American War of Independence 1775


The 64th Foot were involved against the rebel colonists from the very start of the war and had been stationed in America since 1773 and soldiers from this regiment were amongst those who fired the first shots of the war at Lexington.

The ‘redcoat’ illustrated is a Corporal of a battalion company of the regiment and his rank is marked by the white worsted knot hanging from his white shoulder. The practice of using stripes to mark NCOs' rank was not adopted until several years later.

He wears the ubiquitous red coat in a duller shade of red than the scarlet of his officers, a colour which would fade even more on campaign. Beneath the coat he wears a white waistcoat and knee breeches, with short calf length gaiters, although the longer patters reaching above the knee were also still worn. On his head is a black tricorn hat bound in white lace and with a black cockade held in place by a single regimental button.

This is the basic uniform of many of the soldiers engaged in action in America; however each regiment had a different pattern of lace around the buttonholes of the uniform. In this instance the regimental lace had a red and black stripe. Soldiers of the flank companies, grenadiers and light troops wore distinctive ‘wings’ on their shoulders and different headgear to differentiate them from the ‘hat’ companies.
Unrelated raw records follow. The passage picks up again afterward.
DFT results

Within DFT-PBEsol, sodium hydride (NaH) (Fm-3m, cubic) (+2.4% [001] uniaxial strain) is found to have an electron effective mass of 0.46 electron masses.

Within DFT-PBE, SnHfSiO6 (P1, triclinic) is found to have an electron effective mass of 0.62 electron masses.

Within GFN1-xTB (tight binding), GeSi2N4 (Pm, monoclinic) is found to have an electron effective mass of 0.89 electron masses.

magnesium calcium oxide (Mg4CaO5) (Immm, orthorhombic) was studied in DFT (LDA), where its electron effective mass equals 0.37 electron masses.

Na3TaS4 (I-43m) was studied in DFT-PBEsol, where its electron effective mass equals 1.23 electron masses.

Within DFT-PBE, ScGa2AlO6 (Cm) (+1.5% biaxial strain in the (100) plane) is found to have an electron effective mass of 0.34 electron masses.

ordered SnS0.25Se0.25Te0.5 (Pm, monoclinic) was studied in r2SCAN+rVV10 (remark: doubtful), where its electron effective mass equals 0.14 electron masses.

ordered Mg0.75Zn0.25O (P3m1, trigonal) (+3% biaxial strain parallel to (11-20), zero out-of-plane strain) was studied in DFT-PBEsol, where its electron effective mass equals 0.29 electron masses.

Within DFT-r2SCAN, strontium gold oxide (SrAu2O4) (I4_1/a, tetragonal) is found to have an electron effective mass of 2.14 electron masses.

Within GLLB-SC, rock salt MgSe is found to have an electron effective mass of 0.33 electron masses.

Pb2ZrTiO6 (Pmm2) was studied in DFT-PBEsol (remark: doubtful), where its electron effective mass equals 1.00 electron masses.

Within PBE+D3(BJ), willemite-II Si3N4 is found to have an electron effective mass of 0.61 electron masses. Experiment gives Si3N4 (amorphous) an electron mass of 0.5 m_e (film, approximate value).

The corporal is armed with the ‘Brown Bess’ musket, the standard weapon in various forms for the British Infantryman for well over a century. A smoothbore flintlock musket capable of perhaps 4 to 5 rounds a minute in the best trained hands and generally fired in volleys, devastating at close range against formed up bodies of enemy troops.

However, in many cases the colonial rebels would not play the game and stand there to be shot at, instead firing from cover and moving off before the English could close with the bayonet.